A nextflow workflow for calling Somatic short Variant using gatk
GNU General Public License v3.0
0 stars 1 forks source link

Benchmark with human T/N samples #4

Open georgiesamaha opened 8 months ago

georgiesamaha commented 8 months ago

Description: Document workflow performance benchmarks in README. Execute workflow with a full 60x/30x human T/N pair at NCI Gadi.

Activities

Requirements

nandan75 commented 7 months ago

Takeaways from discussion with Cali Willet about benchmarking steps

I think the first thing would be to run each step at the settings Tracy last had them, and then try a tweak here and there, eg if she had 1 CPU and 4 GB mem for a GATK task, try:

Different intervals run that setting for

Does your workflow check the samples for coverage, either via a required field in the sample inputs file or from a pre-processing step as part of the worfklow? Definitely relevant. Having the user provide it in the config is one option, but this can be a pain for the user. You can deduce it very easily from a number of methods, for example bam coverage tools, raw estimates from fastqc etc

most TN datasets re coming in at 30/60 but some are 45/90, 30/90, etc. And this may change (will change!) as sequencing gets even cheaper, so having it a feature now will save trouble later. The coverage value will mainly impact the walltime that is requested and the mem and of course if the workflow is to be run on cloud, having the coverage both benchmarked and incorporated into the workflow will help the user budget

gadi usage script

if you add this line to your bashrc, you can run it simply:

alias usage='perl /g/data/er01/HPC_usage_reports/gadi_usage_report_v1.1.pl' https://teams.microsoft.com/l/message/19:0dc09393-cd81-4909-9ee7-2070f4a3b48a_bbddd589-9092-40df-ad27-03047644fcbf@unq.gbl.spaces/1705623618471?context=%7B%22contextType%22%3A%22chat%22%7D

Interval sizes back to the intervals question - 3200 was a good value for making our NCMAS applications look cool. you dont need to stick with that. but i wouldnt go any smaller than that, as you noted re the minimum Mb size. It may be pertinent to revisit the interval number, and take a look at which job and which interval is the slowest, and decide if you think a decrease is warranted.
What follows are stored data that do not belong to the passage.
DFT results

DFT-HSE06 gives the (010) surface of CdAg₂SiS₃Te (Cm, No. 8) (11.8 Å thick film) an electron affinity (EA) of 3.98 eV.
DFT (LDA) gives the neutral Zn vacancy (V_Zn) (next to 2 S and 2 Se) in ordered ZnS₀.₂₅Se₀.₅Te₀.₂₅ (Amm2, No. 38) (vs. pure elements, 32 atoms/cell) (remark: doubtful: it includes the strain energy of another functional's geometry) a ΔEf of 2.75 eV.
DFT-r2SCAN predicts that a substitutional Ga impurity at the Cu site (Ga_Cu) in L12-ordered CuAu₃ (25% Ga-doped) has a lattice parameter along the a axis of 4.030 Å, a mean dopant–neighbour distance over the 12 closest atoms of 2.864 Å and a lattice volume change on a per-atom basis of 1.506 %.
DFT (LDA) predicts that ordered Sn₀.₃₇₅Si₀.₁₂₅Ge₀.₅C (Fmm2, No. 42) has a theoretical E_gap of 1.42 eV.
DFT-r2SCAN predicts that the neutral Cu vacancy (V_Cu) (next to 3 As) in ordered CaCuAs₀.₅Sb₀.₅ (P6̄m2, No. 187) (vs. pure elements, 24 atoms/cell) has a ΔEf of -0.06 eV.
DFT-PBEsol gives the (010) surface of NdO2 (C2/m) (8.0 Å film) an E_surf of 0.98 J m⁻².
r2SCAN0 gives a substitutional As impurity at the Cd site (As_Cd) in stannite-type CdCu₂SiTe₄ (site fraction 1/4) (remark: doubtful) a total magnetic moment per cell of 0.500 μB and a largest atomic spin magnetic moment of 0.145 μB.
PET-OMat-S (machine-learned potential) gives V2MoAu (P4/nmm) a lowest q = 0 optical phonon frequency ν_opt (minus sign if imaginary) of 50.95 cm^-1.
PET-OMat-S (machine-learned potential) predicts that V (Im3̄m, No. 229) has a cell volume per atom of 13.4 Å^3/atom. Measurements on it find a volume of 13.88 Å³/atom (diffraction).
DFT-PBEsol predicts that a substitutional C impurity at the B site (C_B) in PtRh₂MgB (P4/mmm, No. 123) (site fraction 1/8) has an electronic density of states near the Fermi level (within about 0.4 eV) of 0.596 states/eV per atom.
DFT-HSE06 gives B substituting for S in a sheet of CoTeS (1 in 12) (remark: doubtful) an electron work function of 4.66 eV.
optB88-vdW predicts that 2H-MoTe₂ has a theoretical widest DOS gap near the Fermi level EF of 0.762 eV and a theoretical occupied-unoccupied gap of 0.762 eV. Experimentally, it has a band gap of 1.0 eV (indirect, bulk).
DFT (LDA) predicts that a substitutional Cl impurity at the C site (Cl_C) (site 1 of 2) in Ti₈C₄N₃O (R3̄m, No. 166) (site fraction 1/8) has an electronic density of states near the Fermi level (within about 0.4 eV) of 0.374 states/eV per atom.
DFT-PBEsol predicts that the (112̄0) surface of NbCaB₄ (P6/mmm, No. 191) (4.6 Å thick film) has an E_surf of 2.78 J m⁻².
DFT-HSE06 gives PdRhHf₄ (Cmmm, No. 65) a theoretical E_gap of 0.00 eV.
PBEsol+DMFT gives FePt5Ni6 (Immm) a max. long-lived d moment (PM state) of 2.762 μB and a highest instantaneous on-site magnetic moment of the d electrons of 2.929 μB.
rVV10 predicts that a 2D form of VSiTe (P4/nmm, No. 129) (3-layer) (remark: doubtful) has an energy of cleavage of 0.51 J m⁻².
r2SCAN+rVV10 predicts that the neutral Cd vacancy (V_Cd) in NiCdC₂O₆ (R3̄, No. 148) (40-atom host supercell) has a total magnetic moment per cell of 6 μB and a largest atomic spin magnetic moment of 1.665 μB.
SevenNet-l3i5 (machine-learned potential) predicts that Al₃Co (P3̄m1, No. 164) has a G_VRH of 26.95 GPa, a Hill Young's modulus EH of 74.68 GPa, an elastic constant C11 of 148.3 GPa, an elastic constant C12 of 90.15 GPa, an elastic constant C13 of 83.96 GPa and an elastic constant C33 of 167.6 GPa.
rMS-RPBEl predicts that ZnO (R3m, No. 160) has a theoretical widest DOS gap near the Fermi level EF of 0.838 eV and a theoretical occupied-unoccupied gap of 0.838 eV. In experiments on ZnO (hexagonal), the band gap is 3.3 eV (4 K, direct).
DFT-r2SCAN gives a (110) film of Ti3WRu2 (about 9 Å thick, with Ir for the outermost Ru) an electron work function of 4.60 eV.
r2SCAN+SOC gives Pt₅Ta (Cmmm, No. 65) (remark: doubtful: it includes the strain energy of another functional's geometry) a formation energy of -0.54 eV per atom.
DFT-PBEsol predicts that a neutral Ge vacancy (4-fold site) in Ca2Zn4AlGe3 (P-4m2) (40-atom cell, from the pure elements) has a ΔEf of 1.29 eV.
DFT-r2SCAN predicts that the neutral Zn vacancy (V_Zn) (site 2 of 2) in ordered Hg₀.₅Zn₀.₅Se₀.₂₅Te₀.₇₅ (P3m1, No. 156) (vs. pure elements, 32 atoms/cell) has a ΔEf of 2.38 eV.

I would not want to see any single scatter-gather step with a walltime > 1 hour.

To summarise all the talk on benchmarking, there are a few overarching goals:

1) Determine the optimal resources to request for a job or task given the nature of the data

nandan75 commented 7 months ago

Description: Document workflow performance benchmarks in README. Execute workflow with a full 60x/30x human T/N pair at NCI Gadi.

Activities

  • [x] Index sample Bams
  • [x] Execute workflow using Gadi script

  • A few runs were excecuted by changing number of intervals (no multi-threading steps in the Somatic-shortV pipeline, so one of the parameters to be tweaked is number of intervals).
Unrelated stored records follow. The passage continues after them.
Calculated properties

- tetragonal Sr₂ZrRuO₆ (strontium zirconium ruthenium oxide) (I4/m, no. 87), at p = 4.5 GPa: SevenNet-0 (machine-learned potential) V/N 13.1 Å3/atom
- orthorhombic Cu₂ZnSnSe₄ (copper zinc tin selenide) (Fmm2, no. 42): DFT (PBE) V/N 24.0 Å3/atom; vs experiment: Cu2ZnSnSe4 (I-42m): volume = 22.93 Å³/atom (diffraction)
- hexagonal Ta₅NbC₆ (tantalum niobium carbide) (P-6, no. 174): SevenNet-0 (machine-learned potential) formation enthalpy -0.20 eV atom⁻¹
- LaScTa2O8 (Cm), +0.75% biaxial strain in the (001) plane: MACE-MPA-0+D3(BJ) (machine-learned potential) energy difference ΔE with respect to the unstrained lattice 1.129 meV per atom, average in-plane normal stress (+ tensile, − compressive) 1.775 GPa
- tetragonal ordered HfGe₀.₅Si₀.₅O₄ (I-4, no. 82), (100) plane strained biaxially by -2%: DFT (PBE) V/N 10.0 Å3/atom
- tetragonal Mn₃CuAs₂ (manganese copper arsenide) (P4mm, no. 99): DFT (PBEsol) V/N 13.3 Å3/atom
- cubic scandium mononitride, same cell size and shape as HfN: DFT (PBE) D(E) averaged from about 0.2 eV below to about 0.2 eV above E_F 0.020 states/eV per atom
- tetragonal Zr₂CN (P4/mmm, no. 123): DFT (PBEsol) ρ_calc 7.049 g/cm³, mean NN distance 2.307 Å, a-axis lattice constant 3.262 Å, c-axis length 4.615 Å, average nearest-neighbor distance at the 6-coordinate Zr site 2.307 Å
- NiAs-type chromium monoselenide (P6₃/mmc, no. 194): WC (remark: not the ground state) D(E) averaged from about 0.2 eV below to about 0.2 eV above E_F 0.594 states/eV per atom, spin polarisation near the Fermi level 36.55 %, maximum atom-resolved spin moment 3.453 Bohr magnetons; vs experiment: ordered moment = 2.9 μB (powder, for Cr, in the basal plane, neutron diffraction)
- CaZnAsI (Pmm2): PBE+SOC V/N 36.0 Å3/atom
- cubic Sr₂NbSnO₆ (strontium niobium tin oxide) (Fm-3m, no. 225): r2SCAN meta-GGA D(E) averaged from about 0.2 eV below to about 0.2 eV above E_F 0.697 states/eV per atom
- trigonal PbZnNCl (P3m1, no. 156), (0001) plane strained biaxially by +3%: rev-vdW-DF2 a-axis lattice constant 3.694 Å, c-axis length 8.049 Å, ρ_calc 5.622 g/cm³, mean NN distance 2.143 Å, smallest first-neighbour distance of chlorine 2.476 Å, maximum first-shell Cl–neighbour separation r_max 2.476 Å
- rhombohedral ordered AlTe₀.₅Se₀.₅ (R3m, no. 160): PBE+D3(BJ) (remark: doubtful) electron effective mass 0.39 m_e
- tetragonal Nb₂MnFe intermetallic (P4/mmm, no. 123): DFT (PBEsol) D(E) averaged from about 0.2 eV below to about 0.2 eV above E_F 0.785 states/eV per atom, mean Fermi speed 3.343 10⁵ m/s, spin polarisation near the Fermi level 48.13 %, maximum atom-resolved spin moment 0.997 Bohr magnetons
- NiTiO3 (R3c): revPBE net magnetic moment μ 0.00 μB per atom; vs experiment: NiTiO3 (R-3): saturation moment per atom = 0.446 μB (in a saturating field, 1.5 K, pulsed-field magnetisation)
- monoclinic NaP₂SbSe₆ (C2, no. 5): r2SCAN+D3(BJ) ρ_calc 4.265 g/cm³, mean NN distance 2.332 Å, a-axis lattice constant 6.661 Å, b-axis lattice constant 11.65 Å, c-axis length 7.157 Å, conventional-cell β 107.4 deg
- rhombohedral Ta₄Nb₃C₇ (tantalum niobium carbide) (R-3m, no. 166): DFT (PBEsol) formation enthalpy -0.67 eV atom⁻¹
- tetragonal MoSiC₂ (P-4m2, no. 115), (001) plane strained biaxially by +2%: DFT (PBEsol) theoretical band gap E_g 0.00 eV
- orthorhombic ordered Sn₀.₂₅Ge₀.₂₅Si₀.₅O₂ (Imm2, no. 44), at p = 15 GPa: rigid-ion Morse (force field) V/N 9.1 Å3/atom
- tetragonal Na₃Ag₃O₂I₂ (P-4m2, no. 115): MACE-MPA-0 (machine-learned potential) B_0 42 GPa
- GaBNSb (R3m): DFT-LDA formation enthalpy -0.08 eV atom⁻¹
- 1T-hafnium(IV) selenide, (0001) plane strained biaxially by -0.5%: HSE06@PBE theoretical band gap E_g 0.99 eV; vs experiment: unstrained HfSe2 (P-3m1): band gap = 1.13 eV
- tetragonal Al₂CoCu intermetallic (P4/mmm, no. 123): r2SCAN meta-GGA V/N 12.0 Å3/atom
- tetragonal HfZr₂TaN₄ (hafnium zirconium tantalum nitride) (P4mm, no. 99): MACE-MPA-0 (machine-learned potential) B_0 280 GPa
- rhombohedral InAlNSb (R3m, no. 160): SevenNet-0 (machine-learned potential) V/N 22.0 Å3/atom
- Ta2Ru2Ni3Si8 (R3m), +0.5% biaxial strain in the (0001) plane: MACE-MPA-0 (machine-learned potential) V/N 15.0 Å3/atom
- monoclinic CoNiAu₂Sn₄ intermetallic (P2/m, no. 10), (100) plane strained biaxially by +3%: DFT-LDA D(E) averaged from about 0.2 eV below to about 0.2 eV above E_F 0.536 states/eV per atom
- Fe2Co3Ag3 (P4mm), +1.5% uniaxial strain along [001], other dimensions held: DFT (PBE) net magnetic moment μ 1.29 μB per atom
- ZnBi2SnO6 (R3): DFT (PBEsol) a-axis lattice constant 5.712 Å, c-axis length 14.21 Å, ρ_calc 8.662 g/cm³, mean NN distance 2.093 Å
- SnGe (P63/mmc): GFN1-xTB (tight binding) (remark: doubtful: it relaxed to a cell whose proportions differ from the given one's by over 8%) E − E(I-4m2) -14.38 meV per atom
- monoclinic WPtS₄ (tungsten platinum sulfide) (P2/m, no. 10), at p = 1.5 GPa: r2SCAN+rVV10 V/N 18.5 Å3/atom
- tetragonal Cu (copper) (I4/mmm, no. 139): r2SCAN meta-GGA D(E) averaged from about 0.2 eV below to about 0.2 eV above E_F 0.290 states/eV per atom, mean Fermi speed 11.42 10⁵ m/s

  • Used the script perl /g/data/er01/HPC_usage_reports/gadi_usage_report_v1.1.pl - but this gives a overall (not task specific view)
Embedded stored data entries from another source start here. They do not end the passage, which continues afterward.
Simulation summary

Q: What does HSE03 give for Al$_{4}$As$_{3}$Sb [#160]?
A: The calculated widest gap near the Fermi level is 1.198 eV and the calculated gap between filled and empty levels is 1.198 eV.

Q: What does DFT-PBE give for a (100)-oriented Zr$_{2}$N surface [#136] (5.4 Å slab)?
A: The work function is 2.57 eV.

Experiment gives NbSi2 (P6222) a = 4.785, c = 6.576 Å (CrSi2 type (C40), X-ray diffraction).
Q: What does DFT-PBEsol give for hexagonal NbSi$_{2}$?
A: The lattice constant a is 4.770 Å and the lattice constant c is 6.567 Å.

Q: What does DFT-PBEsol give for Ba replacing Na (site 1 of 2) in PaNa$_{3}$F$_{8}$ [#139] (on 1 of 6 sublattice sites)?
A: The lattice constant a is 5.680 Å, the lattice constant c is 10.95 Å, the mean distance from the doped site to its 8 nearest neighbours is 2.567 Å and the change in volume per atom is 9.272 %.

Q: What does DFT-PBEsol give for a (11-20)-oriented Li$_{2}$Na$_{2}$TeSe surface [#160] (9.4 Å slab)?
A: The ionization energy is 4.47 eV.

Q: What does HSE06+D3(BJ) give for a neutral Al-site vacancy (next to 1 As and 3 P) in Al$_{2}$PAs [#160] (28 atoms/cell)?
A: The calculated widest gap near the Fermi level is 1.180 eV, the calculated gap between filled and empty levels is 0.677 eV, the net spin moment of the cell is 3 μB and the largest spin moment on one atom is 0.307 μB.

Q: What does DFT-PBEsol give for the (11-20) surface of In5PAsSb3 [R3m] (4.5 Å film)?
A: The ionization energy is 4.98 eV.

Task: estimate the rSCAN result for a neutral Ge-site vacancy (site 7 of 9) in Ge$_{9}$Si [#8] (30 atoms/cell).
Answer: calculated gap between filled and empty levels 0.000 eV

Task: estimate the PET-OMat-S (machine-learned potential) result for neutral Ti on the Sb site in cubic Ti$_{3}$Sb (supercell of 32 atoms, under titanium-rich conditions).
Answer: formation energy 0.12 eV

Q: What does DFT-PBE give for an ultrathin sheet of Mo$_{2}$W$_{2}$Se$_{3}$STe$_{4}$ (remark: doubtful)?
A: The electron affinity is 4.20 eV.

Q: What does DFT-r2SCAN give for Lu replacing Sc in ScNaO$_{2}$ [#141] (on 1 of 8 sublattice sites)?
A: The substitution energy is 0.05 eV.

Q: What does HSEsol give for a (11-20)-oriented AlIn$_{2}$As$_{3}$ surface [#156] (8.5 Å slab)?
A: The electron affinity is 3.87 eV.

In the lab, PbS0.5Se0.5 (alloy, Fm-3m) shows a band gap of 0.33 eV (300 K).
Q: What does LAK give for Pb$_{2}$SSe [#59]?
A: The calculated widest gap near the Fermi level is 1.085 eV and the calculated gap between filled and empty levels is 1.085 eV.

When C (graphene, P63/mmc) is measured, the work function is 4.6 eV (monolayer).
Task: estimate the rev-vdW-DF2 result for an ultrathin sheet of graphite (C) [#194] (4L).
Answer: work function 4.49 eV

Q: What does DFT-r2SCAN give for neutral Si on the Sn site in Si$_{5}$Ge$_{4}$Sn [#44] (50-site supercell, all Δμ = 0 relative to the elemental phases)?
A: The formation energy is -0.40 eV.

Task: estimate the SevenNet-0+D3(BJ) (machine-learned potential) result for InAl$_{2}$Ga$_{3}$N$_{6}$ [#157].
Answer: volume 11.7 Å³ per atom

Task: estimate the DFT (LDA) result for a neutral Si-site vacancy (next to 2 Si and 2 Sn) in SnSi$_{3}$ [#63] (supercell of 32 atoms, under silicon-rich conditions) (remark: doubtful: it includes the strain energy of another functional's geometry).
Answer: formation energy 2.55 eV

Task: estimate the DFT-PBEsol result for P replacing C in Mo$_{3}$TiCN$_{3}$ [#156] (on 1 of 4 sublattice sites).
Answer: density of states within about 0.4 eV of the Fermi level 0.370 states/eV per atom

Task: estimate the DFT-PBEsol result for Sn substituting for Mg in MgAl3 [Cmmm] (1 in 8) (remark: doubtful).
Answer: substitution energy 0.39 eV

Q: What does DFT-PBEsol give for PbSb2O6-type SrSb2O6 [P-31m]?
A: The mean electronic relative permittivity is 3.479, the long-wavelength refractive index (mean over directions) is 1.865 and the birefringence (extraordinary less ordinary index) is -0.182.

Q: What does DFT-PBEsol give for a (100)-oriented In$_{2}$NP surface [#31] (3.8 Å slab)?
A: The mean distance to the nearest neighbour is 2.177 Å, the distance between the film's outermost nuclei is 3.025 Å and the shortest distance between two atoms is 2.068 Å.

Task: estimate the DFT-PBEsol result for Ir$_2$PdNiSi$_3$Ge [Pm].
Answer: density of states within about 0.4 eV of the Fermi level 0.268 states/eV per atom and energy of mixing from Ir2PdNiSi4 and Ir2PdNiGe4 in the Pm structure 16.05 meV/atom

Q: What does vdW-DF-C09 give for a (010)-oriented BaSbCl surface [#9] (5.3 Å slab) (remark: doubtful: the cells may differ in a second way, such as a distortion that only some of them made, so their differences needn't come from the stated change)?
A: The surface energy is 0.06 J/m².

Q: What does DFT-PBEsol give for neutral Ga on the S site in a sheet of GaS (supercell of 36 atoms, under sulfur-rich conditions)?
A: The formation energy is 5.00 eV.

  • [ ] Collect benchmarks at the task level using gadi_nfcore_report.sh

  • I will use this script.

  • I am not too sure at this time how do we view all mutect2 tasks (scattered) together as a composite resource view- will check with someone.

  • [ ] Add benchmarks in table format to README. Structure as per existing SIH Gadi workflows

  • [ ] Add description of the compute environment it was run in as per existing SIH Gadi workflows

Requirements

  • [ ] Resolved generation of own intervals
  • [ ] Workflow README complete